Genre: Young adult, sci-fi, LGBTQ
Publisher: Simon Pulse (January 2016)
Shaun David Hutchinson’s We Are the Ants combines a number of moving parts that seem like they might not fit, but he manages to stitch these threads into a remarkable novel.
Every so often, aliens abduct 16-year-old Henry Denton. By now, this is a routine procedure, but that changes when the “sluggers” inform him that Earth will end in 144 days, and Henry can save it if he just pushes a red button. But Henry — known as “Space Boy” to his classmates — isn’t sure it’s worth it. His family’s had its share of struggles: his brother dropped out of college and got his girlfriend pregnant, his grandma has Alzheimer’s, his father abandoned them, and his mother is barely keeping the family — and herself — together. Between dealing with that, losing his boyfriend Jesse to suicide, and the nonstop bullying at school, Henry can’t decide if the world is worth saving.
The novel’s sci-fi theme is conceptually brilliant and beautifully subtle; it gives the young adult book a central point to orbit around while also acting as a device that forces Henry to reexamine his life. And within the circumstances of Henry’s life, Hutchinson manages to portray numerous complex issues: suicide, bullying, sexual orientation, dementia, love, pain, hope. We Are the Ants tackles moral questions at every turn, and somehow the book never seems to fall off track. Each of the characters furthers these themes, and most of the characters are complex in their own right. The sluggers might actually be among the least complex characters, but they still shine in their nuanced and comedic interactions with Henry.
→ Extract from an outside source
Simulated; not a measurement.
{"formula": "In4SnS7", "space_group": "Pc", "property": "relaxed structure and formation energy", "method": {"name": "r²SCAN+rVV10", "program": "dft", "known_error": "On compounds with a large volume per atom in our tests, it missed measured formation enthalpies by 0.06 eV per atom and volumes by 1.7% on average. Its competing phases and elements may have used any of our builds. Put on one zero, their energies agreed within 0.13 meV per atom in nine of ten, but about one magnetic run in fifty ended in another state."}, "notes": ["A learned potential took the relaxation's first steps, and DFT finished it. No distortion of lower symmetry was looked for, except any that an order of spins or orbitals brings, so the crystal may be unstable against one.", "The values with spin–orbit coupling rest on a further run, with no atom moved. All the others leave it out.", "The hull is built from a list of measured and predicted phases of these elements, in the same method. Most of those were relaxed by a learned potential and then loosely by DFT, which in a few left the potential's cell as it was.", "A label such as In1 counts that element's sites, in the structure's order.", "The formation energy is relative to fcc In, grey Sn and orthorhombic S₈.", "Our list of phases has no other structure of this formula, so none was compared.", "The gap in r²SCAN+rVV10 is typically 20 to 30% too narrow, by our tests."], "structure": {"cell": {"a": 7.735, "b": 6.812, "c": 13.217, "beta": 108.24}, "sites": [["In", "2a", 0, 0.071, 0], ["In", "2a", 0.2598, 0.415, 0.5164], ["In", "2a", 0.3919, 0.26, 0.2541], ["In", "2a", 0.5151, 0.0849, 0.0058], ["Sn", "2a", 0.8715, 0.3522, 0.2113], ["S", "2a", 0.1021, 0.0708, 0.2003], ["S", "2a", 0.2178, 0.2536, 0.9284], ["S", "2a", 0.3756, 0.3972, 0.7071], ["S", "2a", 0.506, 0.2631, 0.4535], ["S", "2a", 0.6303, 0.0727, 0.2047], ["S", "2a", 0.7421, 0.2934, 0.9684], ["S", "2a", 0.9619, 0.2643, 0.4304]], "relaxed_in": "r²SCAN+rVV10", "before_relaxation": {"source": "a guess, made by putting other elements into another crystal's structure, and relaxing or resizing it with learned potentials", "space_group": "Pc", "cell": {"a": 7.776, "b": 6.885, "c": 13.303, "beta": 107.03}, "sites": [["In", "2a", 0, 0.0709, 0], ["In", "2a", 0.2566, 0.4174, 0.5145], ["In", "2a", 0.3827, 0.2599, 0.2499], ["In", "2a", 0.5168, 0.0834, 0.0047], ["Sn", "2a", 0.8709, 0.343, 0.2176], ["S", "2a", 0.0971, 0.0688, 0.1983], ["S", "2a", 0.222, 0.2508, 0.9309], ["S", "2a", 0.354, 0.4009, 0.703], ["S", "2a", 0.496, 0.2608, 0.4479], ["S", "2a", 0.6218, 0.0729, 0.2017], ["S", "2a", 0.7395, 0.2825, 0.96], ["S", "2a", 0.9627, 0.2628, 0.4313]]}}, "values": {"formation_energy_eV_per_atom": -0.665, "energy_above_hull_meV_per_atom": 65, "cohesive_energy_eV_per_atom": 3.63, "band_gap_eV": 2.07, "gap_is_direct": false, "least_direct_gap_eV": 2.22, "density_g_per_cm3": 4.03, "volume_Å3_per_atom": 27.56, "magnetic_order": "none", "formation_energy_with_spin_orbit_eV_per_atom": -0.663, "band_gap_with_spin_orbit_eV": 2.07, "least_direct_gap_with_spin_orbit_eV": 2.21, "dimensions_of_bonding": 3, "is_polar": true, "nearest_neighbours_Å": {"In–S": 2.4, "Sn–S": 2.65}, "neighbours": {"In1, In2, In3 and In4": "4 S at 2.40 to 2.53 Å [InS₄ tetrahedron, angles 99 to 121°]", "Sn": "4 S (2 at 2.65, 1 at 2.82 and 1 at 3.08 Å) [SnS₄, all to one side, with angles of 80 to 160°]", "S1, S5 and S7": "2 In at 2.45 to 2.51 Å and 1 Sn at 2.65 to 2.82 Å", "S2 and S4": "3 In at 2.46 to 2.53 Å", "S3": "2 In at 2.40 and 2.41 Å (101° apart)", "S6": "2 In at 2.43 and 2.44 Å (102° apart) and 1 Sn at 3.08 Å"}, "shortest_distances_of_other_pairs_Å": {"In–Sn": 3.69, "In–In": 3.72}, "lowest_mixture_of_other_formulas": [{"formula": "In2S3", "space_group": "I4_1/amd", "share_of_atoms": 0.833, "formation_energy_eV_per_atom": -0.772, "structure_is_from": "the Materials Project"}, {"formula": "SnS", "space_group": "Pnma", "share_of_atoms": 0.167, "formation_energy_eV_per_atom": -0.522, "structure_is_from": "the Materials Project"}], "energy_above_that_mixture_meV_per_atom": 65}, "notes_on_the_results": {"notes": ["Through its 4 S, each In shares an edge with 0 to 1 Sn, and corners with 5 to 6 In (In–S–In 101 to 107°) and 0 to 2 Sn. Through its 4 S, Sn shares edges with 2 In, and corners with 4 In.", "No moments survive from a start with parallel spins.", "The band gap is indirect, from the zone-boundary point k = (0.5, 0, 0) to Γ. The least direct gap lies at Γ. Here k is in the reciprocal axes of the conventional cell."]}, "run_times": {"relaxation_and_ground_state": ["The learned potential PET-MAD, first guess at the structure, which DFT may not use (24 atoms): 16 s on 4 vCPUs (AMD EPYC).", "r²SCAN+rVV10 single point, 2 runs (24 atoms): 18 s (18 k-points, spin-polarised) and 19 s (60 k-points) on 16 vCPUs (AMD EPYC).", "r²SCAN+rVV10 single point (24 atoms, 12 k-points): 24 s on 4 vCPUs (AMD EPYC).", "r²SCAN+rVV10 relaxation (24 atoms, 18 k-points, 8 steps): 31 s on 16 vCPUs (AMD EPYC).", "r²SCAN+rVV10 single point with band energies, 2 runs (24 atoms, 18 k-points): 17 s (bands at 21 k-points) and 38 s (bands at 69 k-points) on 16 vCPUs (AMD EPYC).", "r²SCAN+rVV10+SOC single point with band energies (24 atoms, 12 k-points, bands at 12 k-points): 37 s on 16 vCPUs (AMD EPYC).", "Together these used 45 vCPU-minutes."]}}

Along with all these themes and characters, Hutchinson squeezes in another element: Henry’s scenarios of how the world could end. These scenarios are interspersed throughout the chapters. They provide another look at Henry’s character (he loves science) while also adding tension to the plot (nothing makes that 144-day, button-pushing deadline more suspenseful than a list of ways the world may end).
This genre-blending novel stacks elements on top of more elements, but Hutchinson writes with a finesse that keeps it all together. With such profound storytelling and complexity, We Are the Ants is easily one of the best young adult novels of the year.